Just outside the newly liberated villages of Neskuchne and Storozheve, Ukrainian soldiers take shelter in destroyed houses vacated by the Russians, waiting for orders to fire mortars at enemy lines.
It’s busy. The men of the 35th Marine Brigade transfer newly arrived American-made 120-millimeter mortar rounds to their temporary hideout. They clean and prepare them for launch and scribble messages on the shells for their enemy. Another group get the coordinates and adjust the mortar for better aim.

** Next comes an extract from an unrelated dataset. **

in which the solute keeps its protons and ligands. Its vibrations are from one-sided differences of DFT's forces, less the potential's estimate of their anharmonic error. A solute X has the chemical potential of X(H₂O)₁₂, less that of (H₂O)₁₂ at a twelfth of the liquid's concentration. One minimum so stands for the liquid's many arrangements. The solute's conformation isn't searched again among the waters, so it may keep an inner hydrogen bond that they would really open. A free ligand, or an ion with only water's ligands, has the mean of up to three independent searches. Any CCSD(T) value with outer waters is ωB97M-V's, plus what CCSD(T) changes in the reaction without them, in which each proton is for this counted as H₃O⁺ less H₂O. There is none if a species has another form among the waters.", "free_energies": "All methods share the terms for nuclear motion: a rigid rotor with B3LYP-D4's unscaled harmonic vibrations, from differences of its forces, with Grimme's free-rotor entropy for modes under about 100 cm⁻¹. Small imaginary wavenumbers, which waters' nearly free turns often give, count as real. The terms include the spin's multiplicity and the symmetry number, which for a complex and its clusters is that of its donors on the nearest ideal polyhedron, halved if it's chiral and its ligand isn't. A linear complex has the whole molecule's, if that is larger. Other forms, conformers and orbital degeneracy aren't counted. Solutes are at 1 mol/L, and water is the pure liquid.", "energies": "Final energies are single points by PySCF, in the def2-TZVPD basis with density fitting, in SMD's continuum of water at 25 °C, with SMD18's radii for Br and I and at least 2 Å for each metal. Elements past Kr have def2's scalar-relativistic core potentials, and there is no other relativity, no spin–orbit coupling and no counterpoise correction. The second continuum is C-PCM, with 1.2 times the van der Waals radii (1.32 Å for H, and at least 2.4 Å for metals) and no surface tensions. The values in a vacuum are on the same structures. There most ions with two or more negative charges don't bind their last electrons, which only the basis holds in. Open shells are unrestricted. Several fillings of the centre's open shell were tried where its levels lie close.", "water": "With outer waters, a water molecule's chemical potential is the step from (H₂O)₁₂ to (H₂O)₁₃, by the means of about 16 searches of each. Without them, it's that of one molecule in the continuum, at 55.34 mol/L.", "electrons": "The electron is at the standard hydrogen electrode, with H₂ gas at 1 bar calculated in the same method.", "properties": "Charges, spins and Wiberg's bond orders are of ωB97M-V's orbitals in SMD, in intrinsic atomic orbitals that are built on the free atoms' Hartree–Fock orbitals. The frontier levels are that calculation's too, where the lowest empty one is often a diffuse state, and the dipole is about the centre of mass.", "tests": "Of 210 species that were searched again with twice the starts, 7 came out over 14 kJ/mol lower with outer waters, which is 2.5 powers of ten in a constant, and 5 as much higher. The largest fall was 20 kJ/mol. Of 893 searches of outer waters on ions that had several, 4 ended over 25 kJ/mol above another. Such a stray is left out, but wouldn't be noticed in a complex with a ligand, which has only one. In 91 reactions with no outer waters, ωB97M-V/def2-QZVPPD was 3.0 kJ/mol from the main method on average (4.7% of their free energies' mean size). In 91 reactions with no outer waters, ωB97M-V by Psi4 was 0.9 kJ/mol from the main method on average (1.4% of their free energies' mean size).", "runs": "The runs below include those on rival forms, whose warnings needn't apply to the forms that are used."}, "results": [{"model": "with 12 outer waters", "equation": "[WO(OH)(H₂O)₄]²⁺ + H⁺ + e⁻ ⇌ [W(OH)₂(H₂O)₄]²⁺", "known_error": "Against 64 potentials that were measured, or follow from measured constants, ωB97M-V's values with 12 outer waters were 0.19 V off on average (33% of their mean size), with a mean error of +0.12. The other methods' average misses were: PBE0-D3(BJ) 0.19, r²SCAN-D4 0.30, CCSD(T) 0.09 (on 12). Between like-charged cases that differ only in the ion or the ligand, the 95 changes were off by 35% of their measured mean size, and 96% of the 75 of 0.2 V or more had the right sign. Within one oxidation state, the 37 changes were off by 13% of their measured mean size, and 100% of the 27 of 0.2 V or more had the right sign. The check of ωB97M-V, whose marks were 0.3 V, 50% and 85%, was passed. For the 7 with this case's charges, the mean error was +0.11, with a standard deviation of 0.21. For the 47 with only water's ligands, the mean error was +0.14, with a standard deviation of 0.27. Too few have this ion to give an error for those.", "scatter": "Independent searches of one solute's outer waters scatter by about 6 kJ/mol, which here is a standard deviation of about 0.06 in the value.", "standard potential against the hydrogen electrode, in V": {"ωB97M-V": -0.53, "PBE0-D3(BJ)": -0.59, "r²SCAN-D4": -0.84}, "agreement": "The 3 methods agree in sign, and span 0.31, or 58% of ωB97M-V's value. They share the structures and the model of the water, whose errors aren't in that spread."}, {"model": "with no outer waters", "equation": "[WO(OH)(H₂O)₄]²⁺ + H⁺ + e⁻ ⇌ [W(OH)₂(H₂O)₄]²⁺", "known_error": "Against 64 potentials that were measured, or follow from measured constants, ωB97M-V's values with no outer waters were 0.49 V off on average (84% of their mean size), with a mean error of +0.45. The other methods' average misses were: PBE0-D3(BJ) 0.38, r²SCAN-D4 0.26, LC-ωPBE-D3(BJ) 0.44, CCSD(T) 0.29 (on 12). Between like-charged cases that differ only in the ion or the ligand, the 95 changes were off by 28% of their measured mean size, and 99% of the 75 of 0.2 V or more had the right sign. Within one oxidation state, the 37 changes were off by 14% of their measured mean size, and 100% of the 27 of 0.2 V or more had the right sign. The check of ωB97M-V, whose marks were 0.3 V, 50% and 85%, was missed. For the 7 with this case's charges, the mean error was +0.40, with a standard deviation of 0.06. For the 47 with only water's ligands, the mean error was +0.43, with a standard deviation of 0.37. Too few have this ion to give an error for those.", "standard potential against the hydrogen electrode, in V": {"ωB97M-V": -0.4, "PBE0-D3(BJ)": -0.44, "r²SCAN-D4": -0.66, "LC-ωPBE-D3(BJ)": -0.33}, "agreement": "The 4 methods agree in sign, and span 0.33, or 82% of ωB97M-V's value. They share the structures and the model of the water, whose errors aren't in that spread.", "in_another_continuum": {"ωB97M-V in C-PCM": -0.28}}], "change_per_unit_of_pH_V": -0.059, "free_energy's_parts_kJ_per_mol, with H₂ as the reductant": {"ωB97M-V energy in a vacuum": -19.1, "ωB97M-V SMD solvation": 27.5, "B3LYP-D4 nuclear motion, with spin and symmetry": 30.0, "total with no outer waters": 38.4, "ωB97M-V change to the model with outer waters": 12.6, "total with 12 outer waters": 51.0}, "species": [{"species": "[WO(OH)(H₂O)₄]²⁺", "spin": "doublet", "spins_tried": ["doublet"], "ωB97M-V_⟨S²⟩": 0.755, "coordination_number": 6, "shape": "distorted octahedral", "opposite_each_other": ["H₂O and H₂O", "H₂O and O", "H₂O and OH"], "bonds_to_the_centre": [{"donor": "O", "B3LYP-D4_lengths_Å": [1.702], "ωB97M-V_bond_orders": [1.92]}, {"donor": "OH", "B3LYP-D4_lengths_Å": [1.911], "ωB97M-V_bond_orders": [0.88]}, {"donor": "H₂O", "B3LYP-D4_lengths_Å": [2.075, 2.089, 2.2, 2.259], "ωB97M-V_bond_orders": [0.45, 0.44, 0.33, 0.26]}], "ωB97M-V_charges_e": {"W": 1.97, "H₂O, on average": 0.25, "O": -0.57, "OH": -0.38}, "ωB97M-V_spin_on_the_centre": 0.99, "most_positive_proton": {"on": "O", "ωB97M-V_charge_e": 0.468, "B3LYP-D4_bond_length_Å": 0.975}, "ωB97M-V_levels_eV": {"highest filled": -9.305, "lowest empty": -0.506}, "ωB97M-V_dipole_D": 14.55, "ωB97M-V_SMD_solvation_energy_kJ_per_mol": -1062.0, "B3LYP-D4_zero_point_energy_kJ_per_mol": 303.7, "symmetry_number": 1, "searched": {"relaxations by the learned potential": 264, "constitutions ranked by DFT": 10, "forms that DFT began to relax": 6}, "B3LYP-D4_harmonic_wavenumbers_cm⁻¹": "58i 78 93 120 135 160 173 187 206 216 220 236 259 261 290 305 314 371 396 434 464 487 632 646 696 701 753 894 997 1575 1577 1579 1594 3685 3688 3716 3722 3737 3762 3771 3789 3797", "B3LYP-D4_atoms_Å": "W 0.000 0.000 0.000; O -1.097 -1.510 0.939; O -2.083 0.664 -0.568; O -0.585 1.383 1.608; O 0.542 1.618 -1.180; O 1.471 -0.247 0.820; O 0.055 -1.125 -1.543; H -1.755 -1.303 1.628; H -1.388 -2.303 0.452; H -2.814 0.596 0.071; H -2.202 1.506 -1.042; H 0.139 1.758 2.140; H -1.206 2.109 1.419; H 0.328 2.540 -0.946; H 0.720 1.555 -2.136; H 0.472 -0.825 -2.369", "its_clusters_with_outer_waters": [{"hydrogen_bonds_given_to_the_outer_waters": 8, "hydrogen_bonds_taken_from_them": 1, "ωB97M-V_charge_on_them_e": 0.79, "B3LYP-D4_bonds_to_the_centre_Å": {"O": [1.714], "OH": [1.936], "H₂O": [2.045, 2.065, 2.136, 2.303]}, "ωB97M-V_chemical_potential_less_that_with_no_outer_waters_kJ_per_mol": -77.5}, {"hydrogen_bonds_given_to_the_outer_waters": 8, "hydrogen_bonds_taken_from_them": 2, "ωB97M-V_charge_on_them_e": 0.76, "B3LYP-D4_bonds_to_the_centre_Å": {"O": [1.718], "OH": [1.933], "H₂O": [2.048, 2.067, 2.157, 2.257]}, "ωB97M-V_chemical_potential_less_that_with_no_outer_waters_kJ_per_mol": -74.5}, {"hydrogen_bonds_given_to_the_outer_waters": 9, "hydrogen_bonds_taken_from_them": 2, "ωB97M-V_charge_on_them_e": 0.79, "B3LYP-D4_bonds_to_the_centre_Å": {"O": [1.714], "OH": [1.946], "H₂O": [2.075, 2.076, 2.1, 2.293]}, "ωB97M-V_chemical_potential_less_that_with_no_outer_waters_kJ_per_mol": -81.9}], "the_first_cluster's_B3LYP-D4_atoms_Å": "W 0.000 0.000 0.000; O -1.784 -0.941 0.336; O -1.373 1.245 -1.366; O -0.558 1.587 1.316; O 1.410 1.292 -0.780; O 0.972 -0.786 1.173; O 0.201 -1.144 -1.549; H -2.377 -0.779 1.150; H -2.292 -1.409 -0.416; H -2.305 1.443 -1.095; H -1.034 2.050 -1.846; H -0.031 2.425 1.184; H -1.516 1.830 1.492; H 1.440 2.212 -0.356; H 1.544 1.362 -1.783; H 0.815 -0.890 -2.257; O -3.208 -0.495 2.432; H -3.319 0.484 2.365; H -4.103 -0.865 2.384; O -3.090 2.140 1.788; H -3.337 2.962 2.238; H -3.530 2.148 0.903; O -3.970 0.955 -5.048; H -4.804 1.094 -4.573; H -3.690 1.847 -5.309; O 1.620 1.568 -3.350; H 2.496 1.750 -3.723; H 1.229 0.814 -3.877; O 1.140 3.476 0.584; H 0.819 4.246 0.045; H 1.863 3.798 1.179; O 0.440 -0.459 -4.635; H -0.507 -0.456 -4.343; H 0.416 -0.375 -5.600; O 0.227 5.365 -1.116; H -0.593 5.799 -0.835; H -0.051 4.698 -1.789; O -3.964 1.775 -0.752; H -4.362 2.477 -1.291; H -4.549 1.007 -0.855; O -0.416 3.294 -2.808; H 0.374 2.804 -3.146; H -0.963 3.482 -3.586; O 3.146 4.234 2.268; H 3.824 4.791 1.852; H 2.836 4.754 3.026; O -2.078 -0.374 -3.547; H -2.755 0.118 -4.070; H -1.810 0.236 -2.823; O -3.000 -2.086 -1.628; H -2.759 -1.524 -2.410; H -3.967 -2.041 -1.563"}, {"species": "[W(OH)₂(H₂O)₄]²⁺", "spin": "triplet", "spins_tried": ["triplet", "singlet"], "ωB97M-V_⟨S²⟩": 2.007, "coordination_number": 6, "shape": "octahedral", "opposite_each_other": ["H₂O and H₂O", "H₂O and OH", "H₂O and OH"], "bonds_to_the_centre": [{"donor": "OH", "B3LYP-D4_lengths_Å": [1.906, 1.91], "ωB97M-V_bond_orders": [0.95, 0.93]}, {"donor": "H₂O", "B3LYP-D4_lengths_Å": [2.14, 2.142, 2.145, 2.227], "ωB97M-V_bond_orders": [0.4, 0.37, 0.39, 0.3]}], "ωB97M-V_charges_e": {"W": 1.81, "H₂O, on average": 0.23, "OH, on average": -0.37}, "ωB97M-V_spin_on_the_centre": 1.89, "most_positive_proton": {"on": "O", "ωB97M-V_charge_e": 0.458, "B3LYP-D4_bond_length_Å": 0.974}, "ωB97M-V_levels_eV": {"highest filled": -8.588, "lowest empty": 0.162}, "ωB97M-V_dipole_D": 14.24, "ωB97M-V_SMD_solvation_energy_kJ_per_mol": -1034.5, "B3LYP-D4_zero_point_energy_kJ_per_mol": 331.8, "symmetry_number": 2, "searched": {"relaxations by the learned potential": 660, "constitutions ranked by DFT": 32, "forms that DFT began to relax": 20}, "other_forms": [{"form": "[WO(H₂O)₅]²⁺", "spin": "singlet", "shape": "octahedral", "donors": {"H₂O": 5, "O": 1}, "free_energy_above_it_with_no_outer_waters_kJ_per_mol": {"ωB97M-V": -9.2, "PBE0-D3(BJ)": 5.8, "r²SCAN-D4": 18.7,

The drone flying overhead is their eyes on the enemy line across the fields. When they hear the buzz of the drone engine, the soldiers occasionally peek up to check if it’s theirs or the Russians’.
Then they wait, sometimes for hours, to fire.

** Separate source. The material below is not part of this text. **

in ωB97M-V, the main method, less 8 kJ/mol for each bound water, which is our estimate of its gain from outer waters. The lowest was given outer waters, as were any close second and any likely form with one or two more bound waters, which may last only among outer ones. The lowest of those was then taken, by that method and the potential's vibrations. It's used in every method. The model with no outer waters uses the form from which that cluster was begun, which needn't be its own lowest. Except under its clusters, a species is described below as it is with no outer waters.", "outer_waters": "The learned potential searched about 250 arrangements of the outer waters on that form, and B3LYP-D4 relaxed the whole of the likeliest cluster in which the solute keeps its protons and ligands. Its vibrations are from one-sided differences of DFT's forces, less the potential's estimate of their anharmonic error. A solute X has the chemical potential of X(H₂O)₁₂, less that of (H₂O)₁₂ at a twelfth of the liquid's concentration. One minimum so stands for the liquid's many arrangements. The solute's conformation isn't searched again among the waters, so it may keep an inner hydrogen bond that they would really open. A free ligand, or an ion with only water's ligands, has the mean of up to three independent searches. Any CCSD(T) value with outer waters is ωB97M-V's, plus what CCSD(T) changes in the reaction without them, in which each proton is for this counted as H₃O⁺ less H₂O. There is none if a species has another form among the waters.", "free_energies": "All methods share the terms for nuclear motion: a rigid rotor with B3LYP-D4's unscaled harmonic vibrations, from differences of its forces, with Grimme's free-rotor entropy for modes under about 100 cm⁻¹. Small imaginary wavenumbers, which waters' nearly free turns often give, count as real. The terms include the spin's multiplicity and the symmetry number, which for a complex and its clusters is that of its donors on the nearest ideal polyhedron, halved if it's chiral and its ligand isn't. A linear complex has the whole molecule's, if that is larger. Other forms, conformers and orbital degeneracy aren't counted. Solutes are at 1 mol/L, and water is the pure liquid.", "energies": "Final energies are single points by PySCF, in the def2-TZVPD basis with density fitting, in SMD's continuum of water at 25 °C, with SMD18's radii for Br and I and at least 2 Å for each metal. Elements past Kr have def2's scalar-relativistic core potentials, and there is no other relativity, no spin–orbit coupling and no counterpoise correction. The second continuum is C-PCM, with 1.2 times the van der Waals radii (1.32 Å for H, and at least 2.4 Å for metals) and no surface tensions. The values in a vacuum are on the same structures. There most ions with two or more negative charges don't bind their last electrons, which only the basis holds in. CCSD(T) is a composite estimate of its basis limit in a vacuum, with ωB97M-V's solvation energy added: Hartree–Fock in quadruple zeta, MP2's correlation extrapolated from triple and quadruple zeta (both by PySCF), and Psi4's DLPNO-CCSD(T) less its local MP2 in triple zeta, with its normal cut-offs, but for a tight one on pairs and looser ones on triples. The bases are jun-cc-pV(n+d)Z for H, B to F and Al to Cl, cc-pwCVnZ for the d block, and aug-cc-pwCVnZ less its highest diffuse shell for the heavier p block, with core potentials from Cu on. The d block's outer cores and the heavier p block's d shells are correlated, and other cores are frozen. On 14 small reactions of ours, the local approximation was 0.014 eV (0.6% of their mean size) from canonical CCSD(T) on average, and at most 0.04 eV (3%), and bound every complex a little too weakly.", "water": "With outer waters, a water molecule's chemical potential is the step from (H₂O)₁₂ to (H₂O)₁₃, by the means of about 16 searches of each. Without them, it's that of one molecule in the continuum, at 55.34 mol/L.", "properties": "Charges, spins and Wiberg's bond orders are of ωB97M-V's orbitals in SMD, in intrinsic atomic orbitals that are built on the free atoms' Hartree–Fock orbitals. The frontier levels are that calculation's too, where the lowest empty one is often a diffuse state, and the dipole is about the centre of mass.", "tests": "Of 210 species that were searched again with twice the starts, 7 came out over 14 kJ/mol lower with outer waters, which is 2.5 powers of ten in a constant, and 5 as much higher. The largest fall was 20 kJ/mol. Of 893 searches of outer waters on ions that had several, 4 ended over 25 kJ/mol above another. Such a stray is left out, but wouldn't be noticed in a complex with a ligand, which has only one. In 91 reactions with no outer waters, ωB97M-V/def2-QZVPPD was 3.0 kJ/mol from the main method on average (4.7% of their free energies' mean size). In 91 reactions with no outer waters, ωB97M-V by Psi4 was 0.9 kJ/mol from the main method on average (1.4% of their free energies' mean size).", "runs": "The runs below include those on rival forms, whose warnings needn't apply to the forms that are used."}, "results": [{"model": "with 12 outer waters", "equation": "[Sn(NH₃)₄]²⁺ + NH₃ ⇌ [Sn(NH₃)₅]²⁺", "known_error": "Against 287 binding constants that were measured, or follow from measured constants, ωB97M-V's values with 12 outer waters were 1.8 powers of ten off on average (52% of their mean size), with a mean error of +0.6. The other methods' average misses were: PBE0-D3(BJ) 2.2, r²SCAN-D4 1.9, CCSD(T) 2.3 (on 87). Between like-charged cases that differ only in the ion or the ligand, the 938 changes were off by 89% of their measured mean size, and 88% of the 490 of a power of ten or more had the right sign. Within one oxidation state, the 929 changes were off by 90% of their measured mean size, and 88% of the 481 of a power of ten or more had the right sign. The check of ωB97M-V, whose marks were 2 powers of ten, 50% and 85%, was missed. For the 203 with a ligand that we class, like this one, as binding by one donor, the mean error was +0.1, with a standard deviation of 1.9. For the 42 with this case's charges, the mean error was +2.0, with a standard deviation of 1.4. For the 11 with this ion, the mean error was −2.0, with a standard deviation of 2.0. For the 23 with this ligand, the mean error was +1.3, with a standard deviation of 1.1.", "scatter": "Independent searches of one solute's outer waters scatter by about 6 kJ/mol, which here is a standard deviation of about 1.6 in the value.", "log₁₀ K of binding": {"ωB97M-V": 0.8, "PBE0-D3(BJ)": 0.7, "r²SCAN-D4": 1.8, "CCSD(T)": 0.1}, "agreement": "The 4 methods agree in sign, and span 1.7. They share the structures and the model of the water, whose errors aren't in that spread."}, {"model": "with no outer waters", "equation": "[Sn(NH₃)₄]²⁺ + NH₃ ⇌ [Sn(NH₃)₅]²⁺", "known_error": "Against 287 binding constants that were measured, or follow from measured constants, ωB97M-V's values with no outer waters were 8.1 powers of ten off on average (232% of their mean size), with a mean error of +8.0. The other methods' average misses were: PBE0-D3(BJ) 8.8, r²SCAN-D4 8.8, LC-ωPBE-D3(BJ) 8.8, CCSD(T) 9.5 (on 126). Between like-charged cases that differ only in the ion or the ligand, the 938 changes were off by 154% of their measured mean size, and 94% of the 490 of a power of ten or more had the right sign. Within one oxidation state, the 929 changes were off by 153% of their measured mean size, and 94% of the 481 of a power of ten or more had the right sign. The check of ωB97M-V, whose marks were 2 powers of ten, 50% and 85%, was missed. For the 203 with a ligand that we class, like this one, as binding by one donor, the mean error was +7.0, with a standard deviation of 5.2. For the 42 with this case's charges, the mean error was +3.0, with a standard deviation of 2.1. For the 11 with this ion, the mean error was +9.5, with a standard deviation of 5.8. For the 23 with this ligand, the mean error was +2.9, with a standard deviation of 1.6.", "log₁₀ K of binding": {"ωB97M-V": -2.4, "PBE0-D3(BJ)": -1.9, "r²SCAN-D4": -1.9, "LC-ωPBE-D3(BJ)": -2.7, "CCSD(T)": -3.2}, "agreement": "The 5 methods agree in sign, and span 1.3, or 54% of ωB97M-V's value. They share the structures and the model of the water, whose errors aren't in that spread.", "in_another_continuum": {"ωB97M-V in C-PCM": -1.2}}], "free_energy's_parts_kJ_per_mol": {"ωB97M-V energy in a vacuum": -92.9, "ωB97M-V SMD solvation": 73.5, "B3LYP-D4 nuclear motion, with spin and symmetry": 33.1, "total with no outer waters": 13.7, "ωB97M-V change to the model with outer waters": -18.4, "total with 12 outer waters": -4.7}, "second_search": {"about": "The species were searched again, with twice the starts and other random numbers, and their outer waters once more. The record's other values are the first search's.", "equation": "[Sn(NH₃)₄]²⁺ + NH₃ ⇌ [Sn(NH₃)₅]²⁺", "ωB97M-V's log₁₀ K of binding": {"with 12 outer waters": -1.0, "with no outer waters": -1.9}, "ωB97M-V_free_energy_above_the_first_search's_form_with_no_outer_waters_kJ_per_mol": {"[Sn(NH₃)₄]²⁺": 0.2, "NH₃": 0.0, "[Sn(NH₃)₅]²⁺": -2.5}}, "species": [{"species": "[Sn(NH₃)₄]²⁺", "spin": "singlet", "coordination_number": 4, "shape": "distorted seesaw", "bonds_to_the_centre": [{"donor": "NH₃", "B3LYP-D4_lengths_Å": [2.319, 2.32, 2.49, 2.49], "ωB97M-V_bond_orders": [0.46, 0.46, 0.34, 0.34]}], "ωB97M-V_charges_e": {"Sn": 1.06, "NH₃, on average": 0.24}, "most_positive_proton": {"on": "N", "ωB97M-V_charge_e": 0.35, "B3LYP-D4_bond_length_Å": 1.025}, "ωB97M-V_levels_eV": {"highest filled": -9.264, "lowest empty": 0.669}, "ωB97M-V_dipole_D": 8.3,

The sounds cloud the blue sky. The bangs of outgoing artillery and mortar rounds cut through the tranquillity of abandoned fields. Shells whizz through the sky in the familiar whistle of incoming rounds along with the successive pops of Russian grad rockets. The booms of impact intersperse the non-stop exchange of fire.
Occasionally, a soldier flinches when the sound gets louder and closer.
“There are moments that you want to hide, but you just sit and wait,” says Yuri, a UK-trained soldier, resting in a small protective trench. It is his third day on the job.
But like the long waits of the soldiers, the Ukrainian counteroffensive is a slow grind.
Russian President Vladimir Putin says there is a lull in the counteroffensive. But Ukrainian leader Volodymyr Zelensky warns against expecting fast results. “Some want some sort of Hollywood movie but things don’t really happen that way,” he said in a BBC interview. Each side claims the other has suffered heavy losses.
This strip of small villages in the Donetsk region were liberated on June 10, a day before Zelensky announced the counteroffensive was underway. Since then, the Ukrainian military has not announced substantial gains on the southern or eastern frontlines.
For the soldiers who walked through these villages a day after liberation, it’s bittersweet.
“The main thing I felt was anger, because when you go through the villages, your imagination can picture how it was before the war. People were living here. People had good houses. You can see their belongings inside. And now we enter the village and see it in ruins, we get angry,” says Matyoriy, a 35th Marine soldier.
The thuds of artillery and roving drones punctuate every sentence.
The road to their position snakes through destroyed houses hugged by overgrown gardens. A line of collapsed roofs jut through the untrimmed trees. Neskuchne had a pre-war population of around 700 people. Hardly anyone stayed there after Russia occupied the villages at the beginning of the invasion, but signs of the life that once was are still visible.
A blue and white metal fence surrounds a charred, roofless house that spewed out its broken furniture. A small satellite dish hangs to the front of a house punctured by bullets and shrapnel.
These houses and the surrounded fields could be booby-trapped and mined, Ukrainian soldiers warn. It’s not all that the Russians left behind. A blood-soaked stretcher left by the retreating troops lays on the side of the road. Nearby, there’s a decomposing body of a Russian soldier. Ukrainian soldiers say many corpses were collected earlier and many more could still be in the fields.
“I only start to realize what’s really happening and how much we took after I see it on the news, when they draw a map and I see how much ground we took. I start to realize that we really did it,” Matyoriy adds.
The radio beeps with the orders for the soldiers. They fire multiple rounds towards the Russian line, a couple of miles away. The loud booms keep ears ringing. The soldiers sit back and wait for the next order.